To improve initial bulk loading of tables, a FREEZE parameter has been added to the COPY command to enable data to be copied with rows already frozen. See the documentation for usage and caveats.

Links

Custom Background Workers

This functionality enables modules to register themselves as "background worker processes", effectively operating as customised server processes. This is a powerful new feature with a wide variety of possible use cases, such as monitoring server activity, performing tasks at pre-defined intervals, customised logging etc.

Background worker processes can attach to PostgreSQL's shared memory area and to connect to databases internally; by linking to libpq they can also connect to the server in the same way as a regular client application. Background worker processes are written in C, and as server processes they have unrestricted access to all data and can potentially impact other server processes, meaning so they represent a potential security / stability risk. Consequently background worker processes should be developed and deployed with appropriate caution.

Providing an example would go beyond the scope of this article; please refer to the blogs linked below, which provide annotated sample code. The PostgreSQL source also contains a sample background worker process in contrib/worker_spi.

Links

Data Checksums

It is now possible for PostgreSQL to checksum data pages and report corruption. This is a cluster-wide setting and cannot be applied to individual databases or objects. Also be aware that this facility may incur a noticeable performance penalty. This option must be enabled during initdb and cannot be changed (although there is a new GUC parameter "ignore_checksum_failure" which will force PostgreSQL to continue processing a transaction even if corruption is detected).

Links

JSON: Additional functionality

The JSON datatype and two supporting functions for converting rows and arrays were introduced in PostgreSQL 9.2. With PostgreSQL 9.3, dedicated JSON operators have been introduced and the number of functions expanded to 12, including JSON parsing support. The JSON parser has exposed for use by other modules such as extensions as an API.

Additionally, the hstore extension has gained two JSON-related functions, hstore_to_json(hstore) and hstore_to_json_loose(hstore). The former is used when an hstore value is cast to json.

Links

LATERAL JOIN

Put simply, a LATERAL JOIN enables a subquery in the FROM part of a clause to reference columns from preceding items in the FROM list.
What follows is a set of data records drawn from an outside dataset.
formula; symmetry; system; method; remark; result; experimental value
ThRuSi3; I4mm; neutral vacant silicon site (VSi) (5-fold site), 25-atom cell; DFT (r2SCAN); -; "average outward relaxation of the first-neighbor shell around the defect 0.150 angstrom; maximum host-atom displacement 0.233 angstrom"; -
hexagonal gadolinia; -; (11-20) face, 3.7 Å film; DFT-PBEsol; -; EA 1.89 eV; Gd2O3 (Ia-3): electron affinity 2.5 eV
Hf3Ge2; P4/mbm; V substituting for Ge, 1 in 12; DFT-PBEsol; -; density of states within about 0.4 eV of the Fermi energy 0.674 states/eV per atom; -
RuNiGe4; Fmmm; neutral vacant ruthenium site (VRu), 24-atom cell, from the pure elements; GAM; doubtful: it includes the strain energy of another functional's geometry; energy of formation 2.07 eV; -
CaZn4Si3; P4/mmm; neutral interstitial calcium (Ca_i), 32-atom cell; r²SCAN+rVV10; -; density of states within about 0.4 eV of the Fermi energy 0.197 states/eV per atom; -
Sc4As3Te; Cmmm; Zr substituting for Sc (next to 5 As and 1 Te), 1 in 16; r²SCAN+SOC; doubtful: it includes the strain energy of another functional's geometry; substitutional energy 0.77 eV; -
Co3PtPd2; C2/m; -; HSE12s; -; calculated band-gap energy 0.00 eV; -
Ba2CaZn11; Immm; -; DFT-PBEsol; doubtful: the cells may differ in a second way, such as a distortion that only some of them made, so their differences needn't come from the stated change; bulk modulus K 44 GPa; -
BaSnS3; Pnma; (0 0 1) face, 14.5 Å film; DFT (r2SCAN); -; surface energy σ 0.62 J/m²; -
V4W3Cr; P4/mmm; (1 1 0) face, 6.4 Å film; DFT-PBEsol; -; work function φ 4.89 eV; -
TiW2Mo4Al; R-3m; neutral tungsten-on-titanium antisite (WTi), 32-atom cell; DFT-PBEsol; -; density of states within about 0.4 eV of the Fermi energy 0.755 states/eV per atom; -
Rb2AuBi; Cmcm; Mn substituting for Au, 1 in 8; DFT (r2SCAN); -; substitutional energy 1.17 eV; -
Pd2AuGa2; P4/mbm; cadmium at the gold position (CdAu), 1 in 6; hybrid DFT (HSE06); doubtful; density of states within about 0.4 eV of the Fermi energy 0.206 states/eV per atom; -
Sn2Pt2S3Se5; P3m1; neutral Sn vacancy (site 2 of 2), 48-atom cell, from the pure elements; hybrid DFT (HSE06); doubtful: it includes the strain energy of another functional's geometry; energy of formation 4.59 eV; -
RhCoCuAl3; Amm2; (0 1 0) face, 8.3 Å film; PBEsol+DMFT; -; calculated band-gap energy 0.00 eV; -
HfNb3CN2; Imm2; -; MACE-MPA-0 (machine-learned potential); without LO-TO splitting; top zone-centre optical mode 558 cm^-1; -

The following is a self-contained (if quite pointless) example of the kind of clause it is sometimes useful to be able to write:

SELECT base.nr,
       multiples.multiple
  FROM (SELECT generate_series(1,10) AS nr) base
  JOIN (SELECT generate_series(1,10) AS b_nr, base.nr * 2 AS multiple) multiples
       ON multiples.b_nr = base.nr

but which produces an error message like the following:

 LINE 4:    JOIN (SELECT generate_series(1,10) AS base, base.nr * 2 A...
                                                       ^
 HINT:  There is an entry for table "base", but it cannot be referenced from this part of the query.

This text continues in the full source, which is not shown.